• **What you will do**
1 – Use the text on implied timescales and saving to answer these short questions.
(a) When is the standard error of implied timescales available?
(b) What does file_name give the path to?
(c) In the shape (l x k), what does k stand for?
2 – In one or two sentences, explain why, according to the text on implied timescales and saving, a call to save with overwrite left at its default can raise a RuntimeError.

• **Text section**
+--

Returns the standard error of implied timescales. Only available if underlying estimator produces samples.

Returns:	timescales – standard deviations of timescales for all processes and lag times. l is the number of lag times and k is the number of computed timescales.
Return type:	ndarray((l x k), dtype=float)

samples_available¶: Returns True if samples are available and thus sample means, standard errors and confidence intervals can be obtained

save(file_name, model_name='default', overwrite=False, save_streaming_chain=False)¶

saves the current state of this object to given file and name.

Parameters:

file_name (str) – path to desired output file
model_name (str, default='default') – creates a group named ‘model_name’ in the given file, which will contain all of the data. If the name already exists, and overwrite is False (default) will raise a RuntimeError.
overwrite (bool, default=False) – Should overwrite existing model names?
save_streaming_chain (boolean, default=False) – if True, the data_producer(s) of this object will also be saved in the given file.

Examples

>>> import pyemma, numpy as np
>>> from pyemma.util.contexts import named_temporary_file
>>> m = pyemma.msm.MSM(P=np.array([[0.1, 0.9], [0.9, 0.1]]))

>>> with named_temporary_file() as file: # doctest: +SKIP
...    m.save(file, 'simple') # doctest: +SKIP
...    inst_restored = pyemma.load(file, 'simple') # doctest: +SKIP
>>> np.testing.assert_equal(m.P, inst_restored.P) # doctest: +SKIP

set_params(**params)¶: Set the parameters of this estimator. The method works on simple estimators as well as on nested objects (such as pipelines). The former have parameters of the form <component>__<parameter> so that it’s possible to update each component of a nested object. :returns: :rtype: self

timescales¶

Returns the implied timescale estimates

Returns:	timescales – timescales for all processes and lag times. l is the number of lag times and k is the number of computed timescales.
Return type:	ndarray((l x k), dtype=float)

+--

• **Data section**

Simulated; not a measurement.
{"formula": "LaSc2Au4Al", "space_group": "R-3m", "property": "plasma frequency and Fermi velocity", "method": {"name": "r²SCAN", "program": "The DFT code and BoltzTraP2 26.3.1", "known_error": "In our tests on 28 metals, its plasma frequencies missed the measured ones by 13% in the median and were mostly too high, most of all in the magnets Fe and FeSn, at 1.7 and 2.6 times the measured."}, "notes": ["BoltzTraP2 interpolated the bands from 1008 irreducible k-points. The sums over the Fermi surface are at 300 K, without spin–orbit coupling. The plasma frequency is Drude's, unscreened. All electrons are taken to have one mean free path λ, which isn't calculated. Correlations that make electrons heavier are left out."], "structure": {"cell": {"a": 4.639, "c": 27.278}, "sites": [["La", "3a", 0, 0, 0], ["Sc", "6c", 0, 0, 0.2337], ["Au", "6c", 0, 0, 0.1258], ["Au", "6c", 0, 0, 0.4014], ["Al", "3b", 0, 0, 0.5]], "relaxed_in": "r²SCAN", "starting_structure": "a calculated one from the Alexandria database"}, "values": {"plasma_frequency_eV": 2.48, "rms_fermi_velocity_1e5_m_per_s": 3.2, "resistivity_times_mean_free_path_1e-16_ohm_m2": 29.8, "lowest_plasma_frequency_eV": 2.32, "highest_plasma_frequency_eV": 2.55, "resistivity_times_mean_free_path_along_best_axis_1e-16_ohm_m2": 27.7, "resistivity_times_mean_free_path_along_worst_axis_1e-16_ohm_m2": 35.3}, "ground_state": {"method": "r²SCAN", "program": "dft", "energy_above_hull_meV_per_atom": 83, "magnetic_order": "none"}, "notes_on_the_results": {"notes": ["The plasma frequency is 2.55 eV in the ab plane and 2.32 along c, with a root mean square of 2.48. On their own k-mesh, these sums have 0.49 states per eV and atom at the Fermi level.", "The resistivity times λ is 27.7 × 10⁻¹⁶ Ω m² in the ab plane and 35.3 along c, with a harmonic mean of 29.8."]}, "run_times": {"this_property": ["r²SCAN single point with band energies (8 atoms, 338 k-points, bands at 50 k-points): 22 s on 4 vCPUs (Intel Xeon).", "r²SCAN single point with band energies, 6 runs (8 atoms, 338 k-points): from 12 s (bands at 319 k-points) to 32 s (bands at 320 k-points) on 16 vCPUs (Intel Xeon), summing to 2.2 min.", "BoltzTraP2, band interpolation and Boltzmann transport, 4 runs (8 atoms, 4 bands): from 3 s (50 irreducible k-points) to 9 s (1,008 irreducible k-points) on 4 vCPUs (AMD EPYC), summing to 20 s.", "Together these used 38 vCPU-minutes."]}}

+--

• **Answers provided**
1 –
(a) Only if the underlying estimator produces samples.
(b) The desired output file.
(c) The number of computed timescales.

2 – The save call creates a group named after model_name in the given file. If that name already exists there and overwrite is False, which is the default, a RuntimeError is raised.